8. anti_vowel [solved]


#1


I did the task and codecadamy said:

Oops, try again.
Your function fails on anti_vowel("Hey look Words!"). It returns "Hy lk Words!" when it should return "Hy lk Wrds!".

Where's the mistake?
Code below...

    liste = []
    for letter in text:
        liste.append(letter)
    for element in liste:
        if element == "a" or element == "e" or element == "o" or element == "i" or element == "u" or element == "A" or element == "O" or element == "E" or element == "I" or element == "U":
            liste.remove(element)
    stringliste = ""
    for i in liste:
        stringliste = stringliste + str(i)
    return stringlistepython



#2

Problem solved.
I added a "[:]" to the "for element in liste:" line.
New code:

def anti_vowel(text):
    liste = []
    for letter in text:
        liste.append(letter)
    for element in liste[:]:
        if element == "a" or element == "e" or element == "o" or element == "i" or element == "u" or element == "A" or element == "O" or element == "E" or element == "I" or element == "U":
            liste.remove(element)
    stringliste = ""
    for i in liste:
        stringliste = stringliste + str(i)
    return stringliste

#3

Just out of curiosity, what is the difference between looping over a list using:

for element in liste[:]:

and:

for element in liste:

seems to make a huge difference, but i don't understand it


#4

The point of the [:] is, to make the for-loop look cooler :open_mouth:


#5

But it also servers a function, take a look at this code:

def anti_vowel(text):
    liste = []
    for letter in text:
        liste.append(letter)
    for element in liste[:]:
        if element == "a" or element == "e" or element == "o" or element == "i" or element == "u" or element == "A" or element == "O" or element == "E" or element == "I" or element == "U":
            liste.remove(element)
    stringliste = ""
    for i in liste:
        stringliste = stringliste + str(i)
    return stringliste
print anti_vowel('Lets see real output')
def dual_vowel(text):
    liste = []
    for letter in text:
        liste.append(letter)
    for element in liste:
        if element == "a" or element == "e" or element == "o" or element == "i" or element == "u" or element == "A" or element == "O" or element == "E" or element == "I" or element == "U":
            liste.remove(element)
    stringliste = ""
    for i in liste:
        stringliste = stringliste + str(i)
    return stringliste
print dual_vowel('Lets see real output')

the ouput is different, i only removed [:] from the for loop


#6

I just realized it now too, didn't know that it would actually change something. I will look further into this, but for now I only found out that the [:] just copies the list, as far as I understand.

>>>squares = [1, 4, 9, 16, 25]
>>>squares[:]
>>>[1, 4, 9, 16, 25]

All slice operations return a new list containing the requested elements.

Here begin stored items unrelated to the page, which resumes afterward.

DFT results

1. CsKNa2Te2(10-10) [P-3m1, no. 164], t_film = 9.3 Å: mBEEF (remark: doubtful: it includes the strain energy of another functional's geometry) surface energy 0.50 J/m2
2. La2RuAgC [P4/mmm, no. 123], neutral lanthanum interstitial (La_i), 30-atom simulation cell: SCAN+rVV10 density of states within about 0.4 eV of the Fermi level 0.567 states/eV per atom
3. Ba2CuGe2O7 [P-421m], (100) surface, 4.2 Å film: DFT (PBEsol) electron affinity 3.86 eV
4. LaAuGe [P63/mmc]: HSE12s density of states within about 0.4 eV of the Fermi level 0.408 states/eV per atom
5. Cs2OsO2F4(010) [C2/m, no. 12], t_film = 12.6 Å: HSEsol+SOC ionization energy 6.18 eV
6. VN [I41md], Pb substituting for V, 1 in 18: r2SCAN-L (remark: doubtful: it includes the strain energy of another functional's geometry) substitution energy 8.83 eV
7. Ti5Pt5Ge3Si2 [Imm2, no. 44], neutral antisite platinum on the silicon sublattice (Pt_Si), 30-atom simulation cell: r2SCAN meta-GGA mean outward shift of the defect site's first shell of neighbours 0.182 Å, largest shift of a host atom 0.187 Å
8. TaPt [P4/mmm]: MACE-MPA-0 (machine-learned potential) volume 16.4 Å³/atom
9. BaRhAl6 [P4/mmm, no. 123], neutral rhodium interstitial (Rh_i), 32-atom simulation cell: DFT (PBEsol) density of states within about 0.4 eV of the Fermi level 0.394 states/eV per atom
10. AuCoO2(11-20) [R-3m, no. 166], t_film = 10.0 Å: r2SCAN+rVV10 work function 4.94 eV
11. Ca3Mg4Ge4 [C2/m, no. 12], aluminum-on-germanium substitution (Al_Ge) (6-fold site), sublattice concentration 1/12: HSE06 hybrid DFT substitution energy 1.25 eV
12. YTl2GaI6 [R3, no. 146], neutral interstitial hydrogen atom (H_i), 30-atom simulation cell: DSH (remark: doubtful) calculated widest gap near the Fermi level 1.856 eV
13. Gd2S3-type Sc2O3(100), t_film = 5.6 Å: HISS ionization energy 8.32 eV
14. Mg4Pt4ZnIn3 [P-43m]: r2SCAN+D3(BJ)-ATM energy of formation -0.63 eV/atom
15. Cd2GeSe4 [I-42m], (101) surface, 21.0 Å film: r2SCAN+rVV10 electron affinity 4.37 eV
16. PtGaGe [F-43m], (110) surface, 8.4 Å film: r2SCAN+SOC (remark: doubtful) density of states within about 0.2 eV of the Fermi level 0.516 states/eV per atom
17. Pt4Pd3 [Immm, no. 71]: r2SCAN+SOC density of states within about 0.4 eV of the Fermi level 1.450 states/eV per atom
18. NbRuGe(11-20) [P-6m2, no. 187], t_film = 10.6 Å: HSE12 (remark: doubtful: it includes the strain energy of another functional's geometry) surface energy 2.65 J/m2
19. Co3NiCu2 [P-6m2], (11-20) surface, 4.9 Å film: HSE06 hybrid DFT calculated band gap 0.00 eV
20. CdHg4Zn3S8 [P3m1, no. 156], aluminum-on-zinc substitution (Al_Zn) (site 3 of 3), sublattice concentration 1/9: r2SCAN meta-GGA substitution energy 0.11 eV
21. NpAl4(100) [Imma, no. 74], t_film = 8.8 Å: SOGGA (remark: not the ground state; doubtful: it includes the strain energy of another functional's geometry) surface energy 1.81 J/m2
22. SrIr2In2 [I4/mmm], (100) surface, 9.0 Å film: MVS work function 3.95 eV
23. Sn5Ge8Si [Imm2], In substituting for Ge (site 6 of 8), 1 in 16: r2SCAN+SOC density of states within about 0.4 eV of the Fermi level 0.110 states/eV per atom
24. wakefieldite (YVO4), tungsten-on-yttrium substitution (W_Y), sublattice concentration 1/6: MS-PBEl (remark: doubtful) net spin moment of the cell 2.925 μB
25. Ga2V2O7 [C2/m, no. 12]: r2SCAN meta-GGA shortest distance between two atoms 1.719 Å
26. Co2ZnAl3(101) [P4/mmm, no. 123], t_film = 8.2 Å: DFT (PBEsol) work function 4.19 eV
27. TiIrZn2 [P21/m]: PET-MAD-S 1.6 (machine-learned potential) lowest optical phonon at the zone centre (negative if imaginary) 58.51 cm⁻¹
28. InAl3P2As2 [P3m1, no. 156], neutral arsenic vacancy defect (Vac_As) (next to 3 Al and 1 In), 72-atom simulation cell: PBEsol0 largest spin moment on one atom 0.169 μB
29. BaSrPd2Pb6 [Amm2, no. 38]: HSE06 hybrid DFT calculated band gap 0.00 eV
30. RuCo3Ge3Si [R3], neutral Si-on-Ru antisite, 32-atom cell: PBEsol+DMFT largest lasting moment of a d shell in the paramagnet 0.255 μB, largest instantaneous moment of a d shell 1.429 μB
31. TiAlCl6 [R-3]: r2SCAN meta-GGA net moment 0.12 μB/atom
32. Pd3CuGa2(010) [Ibam, no. 72], t_film = 13.1 Å: DFT (PBEsol) density of states within about 0.2 eV of the Fermi level 0.310 states/eV per atom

This
means that the following slice returns a new (shallow) copy of the list.

https://docs.python.org/2/tutorial/introduction.html


#7

Ok now here is my theory:

If you use the for-loop, you also have some intern kind of counter to count each "round" it goes through.

So if we go through the program without [:]:

The program goes through each letter, so counter = 1, 2, 3, ....

When the letter (element) is a vocal, it gets removed, right? Let's say we go through the word "Lets", so the counter is currently on 2 for "e". If you remove the "e" from "Lets", the counter won't change, but the word itself gets shortened -> L (1) e (2) t (3) s (4) -> L (1) t (2) s (3) so it actually skips one letter. The only point where it would be trouble is if there are 2 vocals in a row, because if you skip a non-vocal it won't matter, since you skip it either way, but if you skip a vocal, you won't remove it.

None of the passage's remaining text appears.